Size Doesn't Matter: Cosine-Scored Sparse Autoencoders

Researchers propose replacing the inner product score in sparse autoencoders with a learned blend of cosine similarity and input magnitude, finding that cosine-scored SAEs learn more human-recognizable features and avoid wasting dictionary slots on norm detectors. The method outperforms standard inner product scoring on normalized representations, though the advantage varies by task and depth.

arXiv:2606.15054v1 Announce Type: new Abstract: Sparse autoencoders SAEs detect features via inner product, so a feature's activation scales with both its directional alignment and the input's norm. Under BatchTopK, high-norm tokens inflate all pre-activations simultaneously, claiming dictionary slots regardless of content alignment.
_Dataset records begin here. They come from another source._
Estimates, from a fitted model

For each compound: ML-estimated thermal conductivity κ [W/mK]; ML-estimated volume per atom [Å³]; ML-estimated Debye temperature θ_D [kelvin]
Na2ScCuCl7: 1.02, 24.1, 214
TbCl3O9: 1.69, 14.66, 265
GaPPd3: 9.9, 14.57, 245
Ge0.8Sn0.2: 7.9, 24.6, 309
ZnSnP0.6As1.4: 2.86, 24.3, 298
MgGeAs2 (magnesium germanium arsenide): 8.4, 24.3, 296
Fm-3m Cd2Ge: 17.6, 22.8, 230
# Properties predicted by machine learning for known or invented materials (not calculations)

Q: What does ML-r2SCAN+rVV10 give for amorphous (Hf0.51Zr0.38Ti0.11)O2 (remark: a learned potential made the glass)?
A: The formation energy is -3.66 eV per atom.

Task: estimate the ML-r2SCAN+rVV10 result for 1L-ZrSe2 in contact with Cu(111).
Answer: work of separation without relaxation 1.04 J/m²

Task: estimate the ML-r2SCAN+rVV10 result for amorphous Si0.806C0.194:H (7 at.% H, 2.336 g/cc) (remark: a learned potential made the glass).
Answer: modulus of elasticity 130 GPa

Q: What does ML-r2SCAN give for Co31Zn (Fm-3m, cubic)?
A: The B0 is 209 GPa.

Task: estimate the ML-r2SCAN result for the (100) surface of Pd5S2 (C2/c).
Answer: meta-GGA (r2SCAN) adsorption energy for *H -0.27 eV

Task: estimate the ML-r2SCAN with HSE06's shift result for amorphous Hf70Zr19Lu11 oxide (remark: a learned potential made the glass; this method failed a lab check).
Answer: predicted Eg (Tauc) 5.34 eV

Q: What does ML-r2SCAN+rVV10 give for Mg5CrS6 (Cmce, orthorhombic)?
A: The B0 is 81 GPa.

Q: What does ML-r2SCAN+rVV10 with HSE06 band edges give for α-Pt2Si(100)/orthorhombic HfSe2(110) (remark: this method failed a lab check)?
A: The Schottky barrier to the conduction band is 0.46 eV.

Q: What does ML-r2SCAN+rVV10 give for orthorhombic CaCl2(010) on cubic InAs(110) (remark: this method failed a lab check)?
A: The work per unit area to separate the interface into two free surfaces is 0.41 J/m².

Q: What does ML-PBE0 give for Rb6PbF8 (R-3, rhombohedral) (remark: without LO-TO splitting)?
A: The highest optical phonon frequency at Γ is 303 cm⁻¹.

Q: What does ML-r2SCAN give for Ba in Pt at 550 K?
A: The free energy of grain boundary segregation is -1.98 eV.

Q: What does ML-r2SCAN and r2SCAN+rVV10 give for zinc gallium telluride (P-42m, tetragonal)?
A: The static relative permittivity is 11.8.

Q: What does ML-r2SCAN+rVV10 give for Ba16IN8Cl7 (P-43m, cubic)?
A: The predicted band gap is 1.19 eV.

Q: What does ML-r2SCAN give for H-doped Al at 750 K?
A: The free energy of grain boundary segregation is -0.18 eV.

Task: estimate the ML-HSE06 on a learned potential's paths result for Sr vacancy (V_Sr) diffusion in Sr3Sc2O5S (P4/mmm, tetragonal) (ion charge: 2, path: the easiest).
Answer: migration barrier Em 1.55 eV

Q: What does ML-r2SCAN give for TbWB4 (Pbam, orthorhombic)?
A: The high-frequency dielectric constant ε∞ (r2SCAN) is 30.2.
Estimates, from a fitted model

# ML-estimated band gap energy [electron volts]; ML-estimated heat of formation [eV atom⁻¹]
Ir0.4Ge0.6 = 0.59, -0.35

This matters because sublayer normalization has already discarded the magnitude the score measures, so the encoder detects a quantity the model does not read. We replace the score with a learned blend of cosine similarity and input magnitude, letting the optimizer choose how much norm to use; a per-feature extension lets each feature decide independently. In both regimes, training is free to recover inner product but never does, with no feature ever choosing more than half-magnitude dependence. At matched reconstruction, the cosine encoder learns features that align with human-recognizable concepts far more often than standard, filling dictionary slots that inner product wastes on norm detectors. Loss reweighting that equalizes gradients barely closes the gap, confirming forward-pass score geometry as the lever. The advantage is not universal across tasks or depths, but we believe cosine scoring should be the default for dictionary learning on normalized representations.